-- What is expected --
Among the entries below, one stretch runs from the line that contains "First-principles data" through the line that contains "DD-r2SCANH run on". Repeat that stretch exactly, ends included, and only that.

--------------------

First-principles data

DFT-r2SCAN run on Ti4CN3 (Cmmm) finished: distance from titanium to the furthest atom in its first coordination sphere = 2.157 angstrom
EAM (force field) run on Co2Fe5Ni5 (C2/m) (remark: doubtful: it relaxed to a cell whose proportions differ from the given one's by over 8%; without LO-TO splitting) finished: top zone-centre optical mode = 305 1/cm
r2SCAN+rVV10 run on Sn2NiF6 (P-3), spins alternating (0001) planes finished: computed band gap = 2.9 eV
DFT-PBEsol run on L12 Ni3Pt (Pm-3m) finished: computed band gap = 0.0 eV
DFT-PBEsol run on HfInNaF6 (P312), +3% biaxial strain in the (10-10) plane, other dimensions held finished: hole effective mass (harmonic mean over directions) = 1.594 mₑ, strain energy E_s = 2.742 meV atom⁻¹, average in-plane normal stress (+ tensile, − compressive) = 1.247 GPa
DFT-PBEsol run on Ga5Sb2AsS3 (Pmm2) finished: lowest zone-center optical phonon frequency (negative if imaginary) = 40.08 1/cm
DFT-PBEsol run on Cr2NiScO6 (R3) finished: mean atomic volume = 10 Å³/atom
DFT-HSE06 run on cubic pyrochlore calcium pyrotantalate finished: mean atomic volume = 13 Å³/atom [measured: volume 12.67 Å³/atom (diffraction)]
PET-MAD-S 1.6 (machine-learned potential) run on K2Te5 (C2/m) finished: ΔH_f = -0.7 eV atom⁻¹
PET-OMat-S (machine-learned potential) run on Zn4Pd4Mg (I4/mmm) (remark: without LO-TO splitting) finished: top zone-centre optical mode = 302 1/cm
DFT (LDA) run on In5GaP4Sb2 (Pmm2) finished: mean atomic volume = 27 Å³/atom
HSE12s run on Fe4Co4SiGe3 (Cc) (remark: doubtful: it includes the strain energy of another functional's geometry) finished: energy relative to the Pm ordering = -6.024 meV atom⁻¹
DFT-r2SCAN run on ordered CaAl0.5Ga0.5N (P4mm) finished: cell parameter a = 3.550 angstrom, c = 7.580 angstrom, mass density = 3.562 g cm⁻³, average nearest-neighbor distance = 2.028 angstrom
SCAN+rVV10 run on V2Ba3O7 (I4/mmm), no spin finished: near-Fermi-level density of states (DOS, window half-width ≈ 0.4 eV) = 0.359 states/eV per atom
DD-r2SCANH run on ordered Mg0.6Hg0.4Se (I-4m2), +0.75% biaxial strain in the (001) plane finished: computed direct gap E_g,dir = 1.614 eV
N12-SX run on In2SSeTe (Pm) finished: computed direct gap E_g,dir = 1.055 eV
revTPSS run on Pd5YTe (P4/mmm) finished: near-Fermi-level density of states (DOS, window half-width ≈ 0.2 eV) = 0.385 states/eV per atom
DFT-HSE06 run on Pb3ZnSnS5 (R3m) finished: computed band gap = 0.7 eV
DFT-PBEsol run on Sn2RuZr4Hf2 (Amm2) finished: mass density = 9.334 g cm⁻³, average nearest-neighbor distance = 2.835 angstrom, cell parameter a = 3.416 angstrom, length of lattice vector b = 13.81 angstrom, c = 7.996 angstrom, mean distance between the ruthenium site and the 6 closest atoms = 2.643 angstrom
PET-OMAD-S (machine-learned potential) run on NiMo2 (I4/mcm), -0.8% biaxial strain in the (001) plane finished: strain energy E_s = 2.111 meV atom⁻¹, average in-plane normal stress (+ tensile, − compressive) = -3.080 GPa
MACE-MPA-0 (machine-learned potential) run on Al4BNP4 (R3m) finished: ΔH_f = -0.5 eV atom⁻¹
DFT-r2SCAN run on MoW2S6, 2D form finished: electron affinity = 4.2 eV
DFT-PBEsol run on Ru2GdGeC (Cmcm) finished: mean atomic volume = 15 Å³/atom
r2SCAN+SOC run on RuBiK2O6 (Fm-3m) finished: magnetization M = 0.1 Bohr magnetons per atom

--------------------

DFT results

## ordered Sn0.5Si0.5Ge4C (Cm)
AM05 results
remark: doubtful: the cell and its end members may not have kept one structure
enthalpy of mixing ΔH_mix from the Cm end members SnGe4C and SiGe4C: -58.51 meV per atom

--------------------

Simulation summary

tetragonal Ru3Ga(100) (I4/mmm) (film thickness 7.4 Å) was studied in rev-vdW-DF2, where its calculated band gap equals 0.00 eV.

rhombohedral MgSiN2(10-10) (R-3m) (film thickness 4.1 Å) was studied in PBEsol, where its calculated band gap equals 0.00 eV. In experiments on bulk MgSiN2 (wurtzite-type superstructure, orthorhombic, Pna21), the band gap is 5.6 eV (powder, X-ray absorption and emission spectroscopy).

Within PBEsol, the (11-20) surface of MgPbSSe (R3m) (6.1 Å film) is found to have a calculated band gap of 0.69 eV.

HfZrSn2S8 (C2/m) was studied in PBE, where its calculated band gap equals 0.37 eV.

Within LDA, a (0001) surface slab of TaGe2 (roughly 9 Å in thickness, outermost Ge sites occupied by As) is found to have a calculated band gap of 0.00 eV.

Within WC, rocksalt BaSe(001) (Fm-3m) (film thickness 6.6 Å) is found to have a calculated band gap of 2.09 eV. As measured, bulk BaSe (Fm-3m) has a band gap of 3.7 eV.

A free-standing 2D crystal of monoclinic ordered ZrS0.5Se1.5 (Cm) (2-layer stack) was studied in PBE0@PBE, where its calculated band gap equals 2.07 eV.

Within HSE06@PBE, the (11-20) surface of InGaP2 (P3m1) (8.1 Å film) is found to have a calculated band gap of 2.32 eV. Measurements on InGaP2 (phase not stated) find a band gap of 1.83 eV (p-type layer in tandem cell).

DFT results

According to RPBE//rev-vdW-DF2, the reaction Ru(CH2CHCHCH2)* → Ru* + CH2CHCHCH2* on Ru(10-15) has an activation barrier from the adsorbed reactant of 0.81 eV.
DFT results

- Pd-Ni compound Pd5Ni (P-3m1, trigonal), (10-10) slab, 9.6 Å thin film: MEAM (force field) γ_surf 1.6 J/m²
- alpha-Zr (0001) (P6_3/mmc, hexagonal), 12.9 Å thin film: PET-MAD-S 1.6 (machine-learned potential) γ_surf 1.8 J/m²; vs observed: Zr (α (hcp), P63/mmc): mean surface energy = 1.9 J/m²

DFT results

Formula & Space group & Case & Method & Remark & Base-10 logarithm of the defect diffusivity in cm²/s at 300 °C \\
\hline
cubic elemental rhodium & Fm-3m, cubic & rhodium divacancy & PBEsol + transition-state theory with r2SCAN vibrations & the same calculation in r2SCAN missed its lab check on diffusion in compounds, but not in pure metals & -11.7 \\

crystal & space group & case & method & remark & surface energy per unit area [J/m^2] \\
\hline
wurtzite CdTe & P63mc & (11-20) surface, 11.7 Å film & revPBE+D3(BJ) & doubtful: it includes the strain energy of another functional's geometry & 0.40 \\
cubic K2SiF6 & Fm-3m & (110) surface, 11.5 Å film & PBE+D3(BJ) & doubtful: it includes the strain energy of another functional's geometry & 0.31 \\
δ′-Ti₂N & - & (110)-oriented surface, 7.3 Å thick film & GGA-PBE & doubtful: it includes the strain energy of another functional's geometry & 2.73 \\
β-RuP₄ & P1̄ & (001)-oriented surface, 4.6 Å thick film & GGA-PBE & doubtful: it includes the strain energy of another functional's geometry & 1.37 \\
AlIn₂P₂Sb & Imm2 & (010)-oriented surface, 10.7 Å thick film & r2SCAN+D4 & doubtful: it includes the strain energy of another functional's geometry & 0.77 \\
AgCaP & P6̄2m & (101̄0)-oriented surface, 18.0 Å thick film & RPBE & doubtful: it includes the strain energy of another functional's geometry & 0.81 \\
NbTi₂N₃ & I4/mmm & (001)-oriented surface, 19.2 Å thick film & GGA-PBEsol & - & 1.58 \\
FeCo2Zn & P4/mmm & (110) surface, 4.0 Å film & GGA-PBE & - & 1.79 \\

--------------------

-- Task result --
First-principles data

DFT-r2SCAN run on Ti4CN3 (Cmmm) finished: distance from titanium to the furthest atom in its first coordination sphere = 2.157 angstrom
EAM (force field) run on Co2Fe5Ni5 (C2/m) (remark: doubtful: it relaxed to a cell whose proportions differ from the given one's by over 8%; without LO-TO splitting) finished: top zone-centre optical mode = 305 1/cm
r2SCAN+rVV10 run on Sn2NiF6 (P-3), spins alternating (0001) planes finished: computed band gap = 2.9 eV
DFT-PBEsol run on L12 Ni3Pt (Pm-3m) finished: computed band gap = 0.0 eV
DFT-PBEsol run on HfInNaF6 (P312), +3% biaxial strain in the (10-10) plane, other dimensions held finished: hole effective mass (harmonic mean over directions) = 1.594 mₑ, strain energy E_s = 2.742 meV atom⁻¹, average in-plane normal stress (+ tensile, − compressive) = 1.247 GPa
DFT-PBEsol run on Ga5Sb2AsS3 (Pmm2) finished: lowest zone-center optical phonon frequency (negative if imaginary) = 40.08 1/cm
DFT-PBEsol run on Cr2NiScO6 (R3) finished: mean atomic volume = 10 Å³/atom
DFT-HSE06 run on cubic pyrochlore calcium pyrotantalate finished: mean atomic volume = 13 Å³/atom [measured: volume 12.67 Å³/atom (diffraction)]
PET-MAD-S 1.6 (machine-learned potential) run on K2Te5 (C2/m) finished: ΔH_f = -0.7 eV atom⁻¹
PET-OMat-S (machine-learned potential) run on Zn4Pd4Mg (I4/mmm) (remark: without LO-TO splitting) finished: top zone-centre optical mode = 302 1/cm
DFT (LDA) run on In5GaP4Sb2 (Pmm2) finished: mean atomic volume = 27 Å³/atom
HSE12s run on Fe4Co4SiGe3 (Cc) (remark: doubtful: it includes the strain energy of another functional's geometry) finished: energy relative to the Pm ordering = -6.024 meV atom⁻¹
DFT-r2SCAN run on ordered CaAl0.5Ga0.5N (P4mm) finished: cell parameter a = 3.550 angstrom, c = 7.580 angstrom, mass density = 3.562 g cm⁻³, average nearest-neighbor distance = 2.028 angstrom
SCAN+rVV10 run on V2Ba3O7 (I4/mmm), no spin finished: near-Fermi-level density of states (DOS, window half-width ≈ 0.4 eV) = 0.359 states/eV per atom
DD-r2SCANH run on ordered Mg0.6Hg0.4Se (I-4m2), +0.75% biaxial strain in the (001) plane finished: computed direct gap E_g,dir = 1.614 eV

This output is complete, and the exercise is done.